Recently, ILITA (the Israel Law, Information and Technology Authority) published new guidelines addressing the interpretation and implementation of provisions of the Protection of Privacy Law relating to direct mail and direct-mail services. The guidelines seek to regulate, inter alia, the issue of obtaining consent to use information for the purpose of direct mail and direct-mail services.

 

First of all, why is it important to differentiate between the two terms?

 

“Direct mail” is when an entity personally contacts a person, based on a certain characteristic which is shared to segmented group of people included in a database. , such as when a company contacts a particular segment of its customers according to their consumption habits.

 

“Direct-mail services” are when an entity that collects personal information delivers that information to a third party and enables that third party to use the information for direct mail purposes.
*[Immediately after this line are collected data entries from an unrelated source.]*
Task: estimate the HSE result for the scandium tantalum oxide ScTaO₄ (I4₁md).
Answer: formation energy -3.35 eV/atom

Task: estimate the r²SCAN result for YGa4AlN6 (P3m1).
Answer: formation energy -0.87 eV/atom

Task: estimate the BLYP result for Ca2H3Br (P-3m1).
Answer: formation energy -1.10 eV/atom

Q: What does r²SCAN give for intermetallic ZrRuAuZn (I4̄m2)?
A: The formation energy is -0.42 eV/atom.

Q: What does GGA-PBEsol give for PbZn₄Te₃Se₂ (C2/m)?
A: The formation energy is -0.25 eV/atom.

Q: What does HSE give for the strontium ruthenium phosphide SrRuP (P4/nmm)?
A: The formation energy is -0.98 eV/atom.

Task: estimate the r²SCAN result for SbTaO₄ (Pnc2).
Answer: formation energy -2.30 eV/atom

Task: estimate the r²SCAN result for intermetallic HfV₃Pt₄ (I4mm).
Answer: formation energy -0.54 eV/atom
First-principles data

* YAlN2 (space group P3m1): GGA-PBEsol (remark: without LO-TO splitting) top zone-centre optical mode 705 cm-1
* HfAu2In (space group Fm-3m): PET-OMAD-S (machine-learned potential) (remark: without LO-TO splitting) top zone-centre optical mode 131 cm-1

DFT results

4H-SiC, Rh_Si defect, at the h site of Si, total magnetic moment 0 μ_B for q = +1 and 1 μ_B for q = 0; HISS (remark: such values missed their lab check); relaxation energy (charge +1, from the geometry of charge 0): 0.36 eV; Huang Rhys factor (charge +1, from the geometry of charge 0): 5.0; effective phonon energy (charge +1, along the +1/0 configuration coordinate): 62 meV; relaxation energy (charge 0, from the geometry of charge +1): 0.37 eV; Huang Rhys factor (charge 0, from the geometry of charge +1): 5.1; effective phonon energy (charge 0, along the +1/0 configuration coordinate): 64 meV
monoclinic HfO2, Rh_i defect, μ_tot(q = +2) = 1 μB, μ_tot(q = +1) = 0 μB; HISS (remark: such values missed their lab check); relaxation energy (charge +2, from the geometry of charge +1): 0.97 eV; Huang Rhys factor (charge +2, from the geometry of charge +1): 25; effective phonon energy (charge +2, along the +2/+1 configuration coordinate): 31 meV; relaxation energy (charge +1, from the geometry of charge +2): 1.03 eV; Huang Rhys factor (charge +1, from the geometry of charge +2): 26; effective phonon energy (charge +1, along the +2/+1 configuration coordinate): 33 meV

{"compound": "monoclinic La₂CoPtO₆", "space_group": "P2₁/c, monoclinic", "system": "neutral O vacancy (V_O) (site 2 of 3), 40-site supercell", "method": "PBEsol+DMFT", "maximum dynamically screened moment of a d shell in the paramagnetic state [μ_B]": 2.792, "largest instantaneous d-shell magnetic moment [μ_B]": 2.837}
{"compound": "cubic ZrNbMn₄", "space_group": "F4̄3m, cubic", "system": "neutral Nb-on-Mn antisite defect (Nb_Mn), 24-site supercell", "method": "PBEsol+DMFT", "maximum dynamically screened moment of a d shell in the paramagnetic state [μ_B]": 1.091, "largest instantaneous d-shell magnetic moment [μ_B]": 2.320}
{"compound": "tetragonal Rb₂NbSeCl₅", "space_group": "I4mm, tetragonal", "system": "Nb-site Mo (Mo_Nb), substitution level 1/4", "method": "PBEsol+DMFT", "maximum dynamically screened moment of a d shell in the paramagnetic state [μ_B]": 1.051, "largest instantaneous d-shell magnetic moment [μ_B]": 1.874}
{"compound": "monoclinic SrRuP₂O₈", "space_group": "C2/m, monoclinic", "system": "O-site N (N_O) (site 1 of 3), 12.5% N doping", "method": "PBEsol+DMFT", "maximum dynamically screened moment of a d shell in the paramagnetic state [μ_B]": 0.757, "largest instantaneous d-shell magnetic moment [μ_B]": 1.552}
{"compound": "orthorhombic Fe₅Co₃B₈", "space_group": "Pmm2, orthorhombic", "system": "B-site C (C_B) (site 6 of 8), 6.25% C doping", "method": "PBEsol+DMFT", "maximum dynamically screened moment of a d shell in the paramagnetic state [μ_B]": 0.765, "largest instantaneous d-shell magnetic moment [μ_B]": 1.827}
{"compound": "Ti2Mn2Ir2ZnAl", "space_group": "P-4m2", "system": "neutral Al vacancy, 32-atom cell", "method": "PBEsol+DMFT", "maximum dynamically screened moment of a d shell in the paramagnetic state [μ_B]": 3.235, "largest instantaneous d-shell magnetic moment [μ_B]": 3.453}
{"compound": "monoclinic Nb₈B₃C", "space_group": "C2/m, monoclinic", "method": "PBEsol+DMFT", "maximum dynamically screened moment of a d shell in the paramagnetic state [μ_B]": 0.093, "largest instantaneous d-shell magnetic moment [μ_B]": 1.708, "quasiparticle mass enhancement": 1.096}
{"compound": "hexagonal Fe₃As(101̄0) surface", "space_group": "P6₃/mmc, hexagonal", "system": "4.3-Å-thick slab", "method": "PBEsol+DMFT", "maximum dynamically screened moment of a d shell in the paramagnetic state [μ_B]": 2.274, "largest instantaneous d-shell magnetic moment [μ_B]": 2.595}
{"compound": "Co2Ni3", "space_group": "I4/mmm", "system": "(110) surface, 6.9 Å film", "method": "PBEsol+DMFT", "maximum dynamically screened moment of a d shell in the paramagnetic state [μ_B]": 1.639, "largest instantaneous d-shell magnetic moment [μ_B]": 1.872}
{"compound": "monoclinic MoVS₄", "space_group": "Cm, monoclinic", "method": "PBEsol+DMFT", "maximum dynamically screened moment of a d shell in the paramagnetic state [μ_B]": 0.252, "largest instantaneous d-shell magnetic moment [μ_B]": 1.789, "quasiparticle mass enhancement": 1.221}
{"compound": "orthorhombic VIr₂Al₈(001) surface", "space_group": "Immm, orthorhombic", "system": "5.5-Å-thick slab", "method": "PBEsol+DMFT", "maximum dynamically screened moment of a d shell in the paramagnetic state [μ_B]": 0.637, "largest instantaneous d-shell magnetic moment [μ_B]": 1.997, "quasiparticle mass enhancement": 1.200}
{"compound": "orthorhombic molybdenum diphosphide (MoP₂)", "space_group": "Cmc2₁, orthorhombic", "system": "P-site As (As_P) (5-fold site), 12.5% As doping", "method": "PBEsol+DMFT", "maximum dynamically screened moment of a d shell in the paramagnetic state [μ_B]": 0.061, "largest instantaneous d-shell magnetic moment [μ_B]": 1.711}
Computed values

- ordered Rb0.75K0.25I (Cmmm, No. 65), -1% (001) biaxial strain: PBEsol lowest zone-center optical phonon frequency (negative if imaginary) 22.54 1/cm, ε∞ (isotropic average) 2.908, long-wavelength index of refraction (isotropic average) 1.705
- ordered In0.5Ga0.5P (C2/m, No. 12): PBEsol electronic DOS in a window of about ±0.4 eV centered on the Fermi energy 0.479 states/eV per atom, highest Γ-point phonon frequency of the simulation cell 257.0 1/cm
- CoNiAl2 (P4/mmm, No. 123): r2SCAN (remark: without LO-TO splitting) highest optical phonon frequency at Γ 380 1/cm
- Mg7CdO8 (Cmmm): DD-r2SCANH calculated minimum direct band gap 6.727 eV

At issue is basically the trading of information included in databases as a data broker service.

 

Consent – fundamental principle in privacy protection laws

The fundamental principle in the Protection of Privacy Law is that the infringement of a person’s privacy without his consent is prohibited. The question of when it can be said that a person has consented to infringement of his privacy is, therefore, one of the key questions under privacy protection laws.

 

The term “consent” is indeed defined in the law, but quite vaguely. The law prescribes that a person’s consent needs to be an informed consent, but does not require the consent to be given expressly or concretely, and states that one can deduce consent even if it is tacit or implied.

 

In the modern age, the issuing of consents for uses of personal information that might constitute “infringement of privacy” is nearly a daily occurrence. Many services that we use, such as communications and social networking services, require us to consent to the service-provider’s privacy policy, and this policy includes, in most cases, many provisions that entail some form of infringement of privacy. Coupled with this, very few consumers of such services thoroughly read the privacy policy, if they bother to read it at all.

 

The burden imposed and the required degree of consent

According to the guidelines, when personal information is being used for direct mail purposes and that use has very little to do with the original transaction during which the customer provided his personal information, and whenever direct-mail services are involved, the uniform contract must demonstrate heightened transparency to the customer and include more detailed options for the customer to delineate his specific choice. The objective is to ensure that customers are aware of the other uses of their personal information and that their consent is being actively given and reflects their free will.

 

As for the burden imposed on service-providers to obtain their customers’ consent to use information, the guidelines differentiate between direct-mail services and direct mail:

 

When at issue are direct-mail services, the guidelines state that the customer’s express and concrete consent must be obtained to use his information for purposes that do not relate to the purpose of the original transaction, in the format of opting in. The correct way to do this in a written contract (as well as in an online agreement or a voice consent, with the necessary adjustments) is to present to the customer, immediately after the clause that specifies the type of information and nature of the use that is being requested, an option between two boxes – to mark either “opt in” (consent) or “opt out” (no consent), and an additional box for a separate confirmation of the customer’s selection. According to the guidelines, it is possible to conclude that the customer gave adequate specific consent to the use being made of the information he provided only if he marked the ‘opt in’ box, and confirmed his selection.

 

For example, if an online trading service-provider wants to sell information about its customers to a third party for the purpose of enabling that third party to directly contact these customers, then the service-provider must obtain the express consent of its customers in the above format.

 

The obligation is less stringent when at issue is “direct mail” (and not a direct-mail service), when a service-provider wants to contact its own customers via direct mail (and is not selling information to another party), and the customer is expecting to receive the direct mail as part of the transaction. In such instances, it is enough that the contract with the customer explains the planned use of the information and enables the customer to refuse to allow use of his information for the purposes of direct mail, in the format of “opting out,” even if this means that he is refusing to receive all components of the service.

 

For example: if that same online trading service-provider wants to contact its own customers for the purpose of offering them special deals on the trading website to which they registered, on the basis of a shared characteristic (socioeconomic situation, previous similar purchases, etc.), it is enough that the service-provider enables its customers to refuse to receive direct mail.

 

The burden to be imposed on service-providers is a complicated one. From now on, it will not be enough for the agreement to specify the many uses that are being made of the information and to merely mention that direct-mail services is one of the many uses. The service-provider will have to call its customers’ attention to the fact that it intends to make use of the information for the purpose of direct-mail services. This format will require many service-providers in the economy to change the structure of their engagement process and to differentiate between two categories of customers – those that gave their consent to direct mail or to direct-mail services and those that refused to give consent.